Browsing through many neglected RSS feeds today, there wasn’t a lot that tickled my fancy (so to speak).
Once again, I did see a couple of posts that probably should have been held in a “drafts” folder overnight – and then deleted.
I don’t wish to pour salt on the wounds, but there are a couple of PR bloggers who would be well advised to take a deep breath before hitting publish. I mean it’s never nice to lose a client, but writing a post on why the client was wrong (thankfully without naming names) is at best ill-advised – no matter how much better you feel about it – and writing posts in that vein every time you lose a client, can start to look as though your business is dissolving in real-time. Perception is, after all, often reality.
Enough said.
Over time you see the PR blog community converging on a small number of similar themes.

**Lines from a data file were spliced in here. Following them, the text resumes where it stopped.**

Simulation summary

compound, space group, case, theory, remark, surface energy σ [J/m2]
MoPtNi₂(100) surface, I4/mmm, t_film = 3.7 Å, DFT-PBEsol, -, 2.76
KCrS₂(101̄0) surface, P3̄m1, t_film = 12.4 Å, SCAN+rVV10, doubtful: it includes the strain energy of another functional's geometry, 0.63
Pt2Ag3, R-3m, "(10-11) surface, 4.8 Å film", MS-PBEl, doubtful: it includes the strain energy of another functional's geometry, 1.41
TaRhCoZn(100) surface, I4̄m2, t_film = 8.0 Å, DFT (r2SCAN), -, 2.59
Ba₂HfO₄(001) surface, I4/mmm, t_film = 13.3 Å, DFT (LDA), doubtful: it includes the strain energy of another functional's geometry, 0.78
MnSb₂(001) surface, Pa3̄, t_film = 6.5 Å, DFT (r2SCAN), doubtful, 0.38
PoGa₂Se₄(100) surface, I4/m, t_film = 11.3 Å, DFT (LDA), -, 0.45
K3ReH6, Fm-3m, "(110) surface, 9.0 Å film", MACE-MPA-0 (machine-learned potential), -, 0.28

Computed values

Crystal; Symmetry; System; Method; Result
hexagonal Laves phase ZrOs2; -; -; r²SCAN; density of states within about 0.4 eV of the Fermi level 0.851 states/eV per atom
Ba1 Pb3; R-3m; (0001) plane strained biaxially by -0.75%; PBEsol; "density of states within about 0.4 eV of the Fermi level 0.500 states/eV per atom; mean in-plane stress, positive in tension -0.514 GPa"
Ti12In2TlSn; P-6m2; +0.75% uniaxial strain along [0001]; PBEsol; "density of states within about 0.4 eV of the Fermi level 1.208 states/eV per atom; energy relative to the unstrained cell 0.614 meV/atom; uniaxial stress, positive in tension 1.450 GPa"
ordered WTaSe0.5Te3.5; Pm; -; r²SCAN; density of states within about 0.4 eV of the Fermi level 0.429 states/eV per atom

| Formula | Space group | Functional | Remark | Result |
|---|---|---|---|---|
| LiN3 | C2/m | r2SCAN+rVV10 | - | minimum interband spacing to the next-higher band over near-edge electron states 0.80 eV; effective electron mass mn* in the direction of lowest mass 0.59 mₑ; electron effective mass in the heaviest direction 6.51 mₑ; absolute CBM offset between spin channels 0.00 eV; CB to CB+1 separation ΔE at the CBM k-point 2.28 eV; minimum energy spacing between the highest and second-highest valence bands near the band edge 0.16 eV |
| AlCdSbS | R3m, No. 160 | r2SCAN+rVV10 | - | minimum interband spacing to the next-higher band over near-edge electron states 1.94 eV; effective electron mass mn* in the direction of lowest mass 0.14 mₑ; electron effective mass in the heaviest direction 0.21 mₑ; absolute CBM offset between spin channels 0.00 eV; CB to CB+1 separation ΔE at the CBM k-point 2.02 eV; minimum energy spacing between the highest and second-highest valence bands near the band edge 0.00 eV |
| Sr₂SiS₄ | P2₁/m, No. 11 | r2SCAN+rVV10 | - | minimum interband spacing to the next-higher band over near-edge electron states 0.37 eV; effective electron mass mn* in the direction of lowest mass 0.54 mₑ; electron effective mass in the heaviest direction 1.69 mₑ; absolute CBM offset between spin channels 0.00 eV; CB to CB+1 separation ΔE at the CBM k-point 0.46 eV; minimum energy spacing between the highest and second-highest valence bands near the band edge 0.06 eV |
| zinc blende MgSe | - | r2SCAN+rVV10 | - | minimum interband spacing to the next-higher band over near-edge electron states 4.31 eV; effective electron mass mn* in the direction of lowest mass 0.22 mₑ; electron effective mass in the heaviest direction 0.22 mₑ; absolute CBM offset between spin channels 0.00 eV; CB to CB+1 separation ΔE at the CBM k-point 4.48 eV; minimum energy spacing between the highest and second-highest valence bands near the band edge 0.00 eV |
| LiAsF₆ | R3̄, No. 148 | r2SCAN+rVV10 | or more | minimum interband spacing to the next-higher band over near-edge electron states 5.00 eV; CB to CB+1 separation ΔE at the CBM k-point 5.00 eV |
| Sc₃BiS₆ | P2₁/m, No. 11 | r2SCAN+rVV10 | - | minimum interband spacing to the next-higher band over near-edge electron states 0.12 eV; effective electron mass mn* in the direction of lowest mass 0.51 mₑ; electron effective mass in the heaviest direction 7.99 mₑ; absolute CBM offset between spin channels 0.00 eV; CB to CB+1 separation ΔE at the CBM k-point 0.38 eV; minimum energy spacing between the highest and second-highest valence bands near the band edge 0.07 eV |
| MgMo2O4 | Fd-3m | r2SCAN+U+rVV10 | - | minimum interband spacing to the next-higher band over near-edge electron states 0.27 eV; effective electron mass mn* in the direction of lowest mass 0.55 mₑ; electron effective mass in the heaviest direction 0.55 mₑ; absolute CBM offset between spin channels 0.00 eV; CB to CB+1 separation ΔE at the CBM k-point 0.40 eV; minimum energy spacing between the highest and second-highest valence bands near the band edge 0.10 eV |
| CdHgMg₂Se₄ | I4̄2m, No. 121 | r2SCAN+rVV10 | - | minimum interband spacing to the next-higher band over near-edge electron states 2.14 eV; effective electron mass mn* in the direction of lowest mass 0.15 mₑ; electron effective mass in the heaviest direction 0.18 mₑ; absolute CBM offset between spin channels 0.00 eV; CB to CB+1 separation ΔE at the CBM k-point 2.21 eV; minimum energy spacing between the highest and second-highest valence bands near the band edge 0.00 eV |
Computed values

crystal, symmetry, functional, volume [Å³ per atom], experiment
Au1 La1 O4 Ru1, Pbam, r2SCAN, 14, -
K1 Sb1 Sn1, P63mc, r2SCAN, 37, volume 35.89 Å³/atom (diffraction)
Calculated properties

| crystal | symmetry | case | functional | valence band maximum below the vacuum level [eV] |
|---|---|---|---|---|
| orthorhombic K2S3 | Cmc21, no. 36 | (010) face, top layer K, then K and 2 S, from the bulk band edges | r2SCAN+rVV10 | 3.23 |
| orthorhombic CaV2O4 | C2221, no. 20 | (130) face, top layer CaO, then 2 O, from the bulk band edges | DFT-HSE06 | 4.09 |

Simulation summary

Cs2PdTe2 in Pbam
functional: AM05
cell volume per atom: 38 Å^3/atom

rhombohedral SiP (silicon phosphide) in R-3m
functional: r2SCAN+D3(BJ)
cell volume per atom: 20 Å^3/atom
measured: SiP (Cmc21): volume = 20.64 Å³/atom (293 K, diffraction)

tetragonal La2AsSe in I41/amd
functional: r²SCAN
cell volume per atom: 29 Å^3/atom

orthorhombic ZnInPO in Pmc21
functional: GGA-PBEsol
cell volume per atom: 18 Å^3/atom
First-principles data

According to r2SCAN meta-GGA, YZrBe$_2$Si$_2$ in P-3m1, no. 164 has a net magnetization of 0.00 Bohr magnetons per atom.

At the r2SCAN meta-GGA level, Ag$_3$Cu$_4$O$_8$ in P-1, no. 2 shows a net magnetization of 0.00 Bohr magnetons per atom.

According to r2SCAN meta-GGA, ScHf$_2$NbGe$_8$ in Imm2, no. 44 has a net magnetization of 0.00 Bohr magnetons per atom.

At the r2SCAN meta-GGA level, Ac$_2$GaAlO$_6$ in P2$_1$/m, no. 11 shows a net magnetization of 0.00 Bohr magnetons per atom.

According to r2SCAN meta-GGA, Hf$_{12}$Re$_5$Os$_4$Ag$_5$ in P4/mmm, no. 123 has a net magnetization of 0.00 Bohr magnetons per atom.

According to r2SCAN meta-GGA, LiZr$_3$Cd$_3$TlB$_4$ in P3m1, no. 156 has a net magnetization of 0.00 Bohr magnetons per atom.

At the r2SCAN meta-GGA level, ReB in Pnma, no. 62 shows a net magnetization of 0.00 Bohr magnetons per atom.

According to r2SCAN meta-GGA, Co7Al4Te2 in P4mm (remark: the magnetic order is undecided) has a net magnetization of 0.33 Bohr magnetons per atom.

According to r2SCAN meta-GGA, Y$_{24}$UMo$_3$O$_{48}$ in R-3, no. 148 has a net magnetization of 0.00 Bohr magnetons per atom.

According to r2SCAN meta-GGA, SrRhAsF in P4/nmm, no. 129 (remark: the magnetic order is undecided) has a net magnetization of 0.09 Bohr magnetons per atom.

According to HSEsol, Y2Ni2O7 in Fd-3m has a net magnetization of 0.00 Bohr magnetons per atom.

At the r2SCAN meta-GGA level, VS in P1 shows a net magnetization of 0.00 Bohr magnetons per atom.

At the r2SCAN meta-GGA level, Ti30WMo6N39 in P3 shows a net magnetization of 0.00 Bohr magnetons per atom.

According to r²SCAN+rVV10, Cs3CaSn2Br9 in P-3c1 has a net magnetization of 0.00 Bohr magnetons per atom.

According to r2SCAN meta-GGA, Sc$_{13}$S$_{16}$ in R-3m, no. 166 has a net magnetization of 0.00 Bohr magnetons per atom.

According to r²SCAN+U+rVV10, Co$_6$Ta$_2$Mo$_2$O$_{17}$ in R32, no. 155 has a net magnetization of 0.00 Bohr magnetons per atom.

It will be no surprise that Twitter continues to be the subject of much attention, for example:
- Drew offers 10 ways Twitter can be useful to a PR practitioner
- Dave Fleet offers a list of 40 PR-related people to follow on Twitter.
- Andrew Smith ponders the challenge of so little time, so many Tweets.
Elsewhere the subject of “social media” is attracting some commentary from the UK fraternity.
The Chartered Institute of PR has released “Social Media Guidelines” (hat tip to Richard Bailey). (Disclaimer: In true blogging fashion I haven’t actually read the guidelines (though it has been added to an ever-growing “to-read” list), but I know some men who have.)
Stuart thinks they’re half-baked, while Simon points out that there’s some legal poetic license in there.
The cynics might say that about sums up Social Media. LOL. Not me obviously gentle reader, no, not me.